By combining SF Compute’s unified cloud marketplace with Modular’s hardware abstraction platform, we’ve built true fungibility across compute vendors. This required solving several uniquely challenging technical hurdles:
- Hardware unification: Modular’s Platform provides unified model cluster, serving and kernel development APIs, delivering industry leading performance without sacrificing portability across heterogeneous hardware platforms.
- Cloud unification: SF Compute’s platform abstracts physical infrastructure behind a programmable spot market and dynamic scheduler, enabling seamless allocation across heterogeneous compute backends.
- Intelligent placement & routing: Together, they automatically allocate workloads using a dynamic workload router that adapts to current infrastructure load, bandwidth availability, model performance profiles, and real-time market pricing. For developers, that means faster inference, no tuning, and no hardware headaches.
The result: H100s, A100s, MI300Xs, and next-gen accelerators compete in a single market on pure price-performance. For developers, hardware complexity disappears - models are routed to the best-fit resources, transparently. This isn’t just cost reduction – it’s a fundamental redefinition of how AI gets built and deployed.
Results
Under the hood, SF Compute provides real-time access to thousands of NVIDIA H200, H100, A100, and soon AMD MI300X GPUs via its dynamic pricing marketplace. Spot rates are often below $1.40/hour - far lower than the typical $6–$8/hour on-demand rates - and even lower than the 1–3 year locked-in pricing offered by traditional clouds.
The Modular Platform complements this with compiler-native execution, speculative decoding, and the world’s most performant hardware agnostic AI kernels - routinely achieving 90%+ GPU utilization. With our combined powers, this stack delivers up to 80% lower cost per token compared to existing providers 🚀.

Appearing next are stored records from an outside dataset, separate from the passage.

Relaxed structures: Ca3NBi

The amount of Sn in Ca3NBi was varied, by putting it in place of one Bi atom in cells of 35 and 20 atoms. In each cell the atoms and the lattice relaxed.

Ca3NBi (Pm-3m), relaxed in PBE+D3(BJ) (Quantum ESPRESSO):
{"group": "Pm-3m", "cell": {"a": 4.839}, "sites": [["Bi", "1a", 0, 0, 0], ["Ca", "3c", 0, 0.5, 0.5], ["N", "1b", 0.5, 0.5, 0.5]]}

Sn substituting for Bi in Ca3NBi (Pm-3m), 14.3% Sn, relaxed in PBEsol (GPAW):
{"group": "R-3", "cell": {"a": 18.156, "c": 8.392}, "sites": [["Bi", "18f", 0.0478, 0.8092, 0.6655], ["Ca", "9e", 0, 0.5, 0], ["Ca", "18f", 0.0235, 0.9054, 0.3309], ["Ca", "18f", 0.0236, 0.4049, 0.3342], ["Ca", "18f", 0.0706, 0.2122, 0.0004], ["N", "3b", 0, 0, 0.5], ["N", "18f", 0.0478, 0.8091, 0.1668], ["Sn", "3a", 0, 0, 0]]}

Sn substituting for Bi in Ca3NBi (Pm-3m), 14.3% Sn, relaxed in LDA (CP2K):
{"group": "R-3", "cell": {"a": 17.967, "c": 8.304}, "sites": [["Bi", "18f", 0.0479, 0.8092, 0.6655], ["Ca", "9e", 0, 0.5, 0], ["Ca", "18f", 0.0235, 0.9054, 0.331], ["Ca", "18f", 0.0236, 0.4049, 0.3341], ["Ca", "18f", 0.0706, 0.2122, 0.0004], ["N", "3b", 0, 0, 0.5], ["N", "18f", 0.0478, 0.8091, 0.1668], ["Sn", "3a", 0, 0, 0]]}

Sn substituting for Bi in Ca3NBi (Pm-3m), 25% Sn, relaxed in PBEsol (GPAW):
{"group": "Im-3m", "cell": {"a": 9.699}, "sites": [["Bi", "6b", 0, 0, 0.5], ["Ca", "24h", 0, 0.2485, 0.2485], ["N", "8c", 0.25, 0.25, 0.25], ["Sn", "2a", 0, 0, 0]]}

Sn substituting for Bi in Ca3NBi (Pm-3m), 25% Sn, relaxed in PBE+D3(BJ) (Quantum ESPRESSO):
{"group": "Im-3m", "cell": {"a": 9.674}, "sites": [["Bi", "6b", 0, 0, 0.5], ["Ca", "24h", 0, 0.2485, 0.2485], ["N", "8c", 0.25, 0.25, 0.25], ["Sn", "2a", 0, 0, 0]]}

Sn substituting for Bi in Ca3NBi (Pm-3m), 25% Sn, relaxed in LDA (CP2K):
{"group": "Im-3m", "cell": {"a": 9.6}, "sites": [["Bi", "6b", 0, 0, 0.5], ["Ca", "24h", 0, 0.2486, 0.2486], ["N", "8c", 0.25, 0.25, 0.25], ["Sn", "2a", 0, 0, 0]]}

Relaxed crystal structures

Zn3Mn9O16 (P-4m2), relaxed in r2SCAN:
{"group": "P-4m2", "cell": {"a": 5.71, "c": 9.311}, "sites": [["Zn", "1a", 0, 0, 0], ["Zn", "2g", 0, 0.5, 0.2492], ["Mn", "1c", 0.5, 0.5, 0.5], ["Mn", "4j", 0.2491, 0, 0.3726], ["Mn", "4k", 0.2497, 0.5, 0.8761], ["O", "4j", 0.2264, 0, 0.6209], ["O", "4j", 0.2744, 0, 0.1281], ["O", "4k", 0.2231, 0.5, 0.6336], ["O", "4k", 0.2747, 0.5, 0.1205]]}

BaCrF5 (P212121), relaxed in r2SCAN:
{"group": "P2_12_12_1", "cell": {"a": 4.91, "b": 5.708, "c": 13.93}, "sites": [["Ba", "4a", 0.2285, 0.1591, 0.1582], ["Cr", "4a", 0.1723, 0.1461, 0.4156], ["F", "4a", 0.0146, 0.8698, 0.0021], ["F", "4a", 0.0237, 0.8956, 0.4861], ["F", "4a", 0.128, 0.6505, 0.1685], ["F", "4a", 0.1736, 0.0736, 0.8298], ["F", "4a", 0.194, 0.6017, 0.8395]]}

Relaxed crystal structures

Tl2Ba2CaCu2O8 (I4/mmm), relaxed in r2SCAN:
{"group": "I4/mmm", "cell": {"a": 3.905, "c": 30.148}, "sites": [["Tl", "4e", 0, 0, 0.2872], ["Ba", "4e", 0, 0, 0.1151], ["Ca", "2a", 0, 0, 0], ["Cu", "4e", 0, 0, 0.4496], ["O", "4d", 0, 0.5, 0.25], ["O", "4e", 0, 0, 0.3564], ["O", "8g", 0, 0.5, 0.0513]]}

Ba2CaCu2HgO6 (P4/mmm), relaxed in r2SCAN:
{"group": "P4/mmm", "cell": {"a": 3.863, "c": 12.822}, "sites": [["Ba", "2g", 0, 0, 0.2706], ["Ca", "1a", 0, 0, 0], ["Cu", "2h", 0.5, 0.5, 0.1169], ["Hg", "1d", 0.5, 0.5, 0.5], ["O", "2h", 0.5, 0.5, 0.346], ["O", "4i", 0, 0.5, 0.1214]]}

Tl2Ba2Ca3Cu4O12 (I4/mmm), relaxed in r2SCAN:
{"group": "I4/mmm", "cell": {"a": 3.84, "c": 42.665}, "sites": [["Tl", "4e", 0, 0, 0.2766], ["Ba", "4e", 0, 0, 0.1563], ["Ca", "2a", 0, 0, 0], ["Ca", "4e", 0, 0, 0.0745], ["Cu", "4e", 0, 0, 0.3904], ["Cu", "4e", 0, 0, 0.4629], ["O", "4e", 0, 0, 0.2285], ["O", "4e", 0, 0, 0.3236], ["O", "8g", 0, 0.5, 0.037], ["O", "8g", 0, 0.5, 0.1105]]}

Ba2Ca2Cu3HgO8 (P4/mmm), relaxed in r2SCAN:
{"group": "P4/mmm", "cell": {"a": 3.855, "c": 16}, "sites": [["Ba", "2g", 0, 0, 0.3159], ["Ca", "2g", 0, 0, 0.0989], ["Cu", "1c", 0.5, 0.5, 0], ["Cu", "2h", 0.5, 0.5, 0.1926], ["Hg", "1d", 0.5, 0.5, 0.5], ["O", "2f", 0, 0.5, 0], ["O", "2h", 0.5, 0.5, 0.3765], ["O", "4i", 0, 0.5, 0.1961]]}

Ba2LaCu3O7 (Pmmm), relaxed in r2SCAN:
{"group": "Pmmm", "cell": {"a": 3.886, "b": 3.914, "c": 11.778}, "sites": [["Ba", "2q", 0, 0, 0.3216], ["La", "1a", 0, 0, 0], ["Cu", "1h", 0.5, 0.5, 0.5], ["Cu", "2t", 0.5, 0.5, 0.1568], ["O", "1d", 0.5, 0, 0.5], ["O", "2r", 0, 0.5, 0.1347], ["O", "2s", 0.5, 0, 0.1338], ["O", "2t", 0.5, 0.5, 0.3435]]}

Ba2YCu4O8 (Cmmm), relaxed in r2SCAN:
{"group": "Cmmm", "cell": {"a": 3.854, "b": 27.102, "c": 3.857}, "sites": [["Ba", "4i", 0, 0.1352, 0], ["Y", "2a", 0, 0, 0], ["Cu", "4j", 0, 0.2872, 0.5], ["Cu", "4j", 0, 0.4389, 0.5], ["O", "4i", 0, 0.4472, 0], ["O", "4j", 0, 0.0525, 0.5], ["O", "4j", 0, 0.2182, 0.5], ["O", "4j", 0, 0.3543, 0.5]]}

Ba2LaCu2TaO8 (P4/mmm), relaxed in r2SCAN:
{"group": "P4/mmm", "cell": {"a": 3.971, "c": 12.07}, "sites": [["Ba", "2g", 0, 0, 0.3055], ["La", "1a", 0, 0, 0], ["Cu", "2h", 0.5, 0.5, 0.1447], ["Ta", "1d", 0.5, 0.5, 0.5], ["O", "2e", 0, 0.5, 0.5], ["O", "2h", 0.5, 0.5, 0.3373], ["O", "4i", 0, 0.5, 0.1303]]}

Ba2Cu4ThO8 (Cmmm), relaxed in r2SCAN:
{"group": "Cmmm", "cell": {"a": 3.949, "b": 27.061, "c": 3.911}, "sites": [["Ba", "4i", 0, 0.1422, 0], ["Th", "2a", 0, 0, 0], ["Cu", "4j", 0, 0.2869, 0.5], ["Cu", "4j", 0, 0.4342, 0.5], ["O", "4i", 0, 0.4469, 0], ["O", "4j", 0, 0.0531, 0.5], ["O", "4j", 0, 0.2176, 0.5], ["O", "4j", 0, 0.3554, 0.5]]}

Ba2LaCu4O8 (Cmmm), relaxed in r2SCAN:
{"group": "Cmmm", "cell": {"a": 3.891, "b": 27.33, "c": 3.931}, "sites": [["Ba", "4i", 0, 0.1371, 0], ["La", "2a", 0, 0, 0], ["Cu", "4j", 0, 0.2866, 0.5], ["Cu", "4j", 0, 0.4339, 0.5], ["O", "4i", 0, 0.4416, 0], ["O", "4j", 0, 0.0574, 0.5], ["O", "4j", 0, 0.2183, 0.5], ["O", "4j", 0, 0.3529, 0.5]]}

This isn’t just competitive pricing - it’s a structural shift in how inference is monetized. While incumbents rely on fixed, over-provisioned infrastructure to preserve margins, we optimize for volume, efficiency, and developer value - collapsing the cost stack and returning the gains to users.

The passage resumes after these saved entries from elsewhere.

Relaxed structures: RbKAu2

Films of RbKAu2 were cut with (010) or (110) faces. Each has the bulk's composition, and bare surfaces. Indices refer to the conventional cell of the ordered crystal (Amm2). The in-plane lattice was held at the bulk's, and all atoms relaxed.

RbKAu2 (Amm2), relaxed in PBEsol (Quantum ESPRESSO):
{"group": "Amm2", "cell": {"a": 4.772, "b": 4.665, "c": 11.849}, "sites": [["Au", "2a", 0, 0, 0.7059], ["Au", "2b", 0.5, 0, 0.5838], ["K", "2b", 0.5, 0, 0.2842], ["Rb", "2a", 0, 0, 0.9975]]}

The (010) surface of RbKAu2 (Amm2), 14.1 Å film, relaxed in r2SCAN (VASP):
24
Lattice="12.1432 0 0 0 4.8193 0 0 0 24.7137" pbc="T T F"
Rb 5.682 0 6.421
K 9.997 2.41 6.629
Au 1.094 2.41 6.725
Au 2.401 0 6.808
Au 8.602 0 8.508
Au 7.07 2.41 8.498
K 3.352 2.41 9.04
Rb 0.022 0 9.077
Rb 6.062 0 10.967
K 9.474 2.41 11.028
Au 2.558 0 11.424
Au 0.935 2.41 11.412
Au 8.63 0 13.29
Au 7.006 2.41 13.301
Rb 12.134 0 13.747
K 3.403 2.41 13.686
Rb 6.094 0 15.637
K 9.423 2.41 15.674
Au 2.53 0 16.206
Au 0.999 2.41 16.216
Au 8.473 0 17.905
Au 7.166 2.41 17.988
K 3.926 2.41 18.084
Rb 11.754 0 18.293

The (010) surface of RbKAu2 (Amm2), 14.1 Å film, relaxed in PBEsol (Quantum ESPRESSO):
24
Lattice="11.848 0 0 0 4.7724 0 0 0 24.7137" pbc="T T F"
Rb 5.539 0 6.445
K 9.741 2.386 6.616
Au 1.137 2.386 6.693
Au 2.264 0 6.772
Au 8.335 0 8.52
Au 6.943 2.386 8.529
K 3.322 2.386 9.032
Rb 11.83 0 9.071
Rb 5.913 0 11.008
K 9.257 2.386 11.047
Au 2.442 0 11.379
Au 0.984 2.386 11.361
Au 8.366 0 13.335
Au 6.908 2.386 13.353
Rb 11.837 0 13.706
K 3.333 2.386 13.667
Rb 5.906 0 15.642
K 9.246 2.386 15.682
Au 2.411 0 16.194
Au 1.019 2.386 16.185
Au 8.188 0 17.942
Au 7.061 2.386 18.021
K 3.817 2.386 18.098
Rb 11.463 0 18.269

The (110) surface of RbKAu2 (Amm2), 10.0 Å film, relaxed in r2SCAN (VASP):
24
Lattice="6.7222 0 0 0 12.1432 0 0 0 21.3661" pbc="T T F"
Rb 1.741 6.202 6.351
K 5.117 3.48 6.595
Au 1.72 2.758 6.697
Au 5.071 6.896 6.693
Rb 3.299 12.121 7.995
Au 6.666 0.91 8.082
Au 3.29 8.621 8.212
K 6.636 9.483 8.227
Au 4.947 2.511 9.82
K 1.587 3.414 9.893
Rb 4.916 6.034 9.945
Au 1.562 6.964 9.864
Rb 6.61 12.106 11.421
Au 3.242 0.892 11.502
Au 6.579 8.583 11.546
K 3.217 9.485 11.473
K 4.89 3.411 13.139
Au 1.514 2.55 13.154
Au 4.86 6.982 13.284
Rb 1.505 6.049 13.372
Au 6.455 0.825 14.673
Au 3.084 8.83 14.67
K 6.409 9.551 14.772
Rb 3.063 0.13 15.015

The (110) surface of RbKAu2 (Amm2), 10.0 Å film, relaxed in PBEsol (Quantum ESPRESSO):
24
Lattice="6.6738 0 0 0 11.848 0 0 0 21.3661" pbc="T T F"
Rb 1.694 6.043 6.386
K 5.044 3.396 6.601
Au 1.682 2.657 6.732
Au 5.007 6.756 6.729
Rb 3.271 11.803 8.017
Au 6.615 0.927 8.114
Au 3.261 8.37 8.234
K 6.58 9.282 8.24
Au 4.909 2.392 9.811
K 1.566 3.358 9.891
Rb 4.873 5.864 9.939
Au 1.545 6.857 9.865
Rb 6.57 11.788 11.427
Au 3.224 0.933 11.502
K 3.203 9.282 11.476
Au 6.534 8.316 11.555
Au 1.508 2.446 13.132
K 4.863 3.358 13.126
Rb 1.498 5.879 13.349
Au 4.828 6.851 13.252
Au 6.436 0.832 14.637
Au 3.087 8.581 14.634
K 6.399 9.32 14.765
Rb 3.075 0.119 14.98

Below is a list of all supported models available for batch inference. Ready to deploy your model for up to 80% less? Start using the Batch Inference API. Get Early Access Today!
Want a model added? Talk to SF Compute — they will respond in hours, not weeks.
About
San Francisco Compute
SF Compute operates a revolutionary GPU marketplace that provides on-demand access to large-scale GPU clusters, enabling AI companies to rent exactly the compute capacity they need - whether it's 1,024 GPUs for a week or 8 GPUs for 2 hours. They are fundamentally transforming how AI infrastructure is consumed with a liquid market for compute as a commodity.
Read more about their flexible infrastructure approach on SF Compute's Inference page.
Start building with Modular
Case Studies
Customers
Partnerships
Scales for enterprises
Dedicated enterprise support
We are a team of the world's best AI infrastructure leaders who are reinventing and rebuilding accelerated compute for everyone.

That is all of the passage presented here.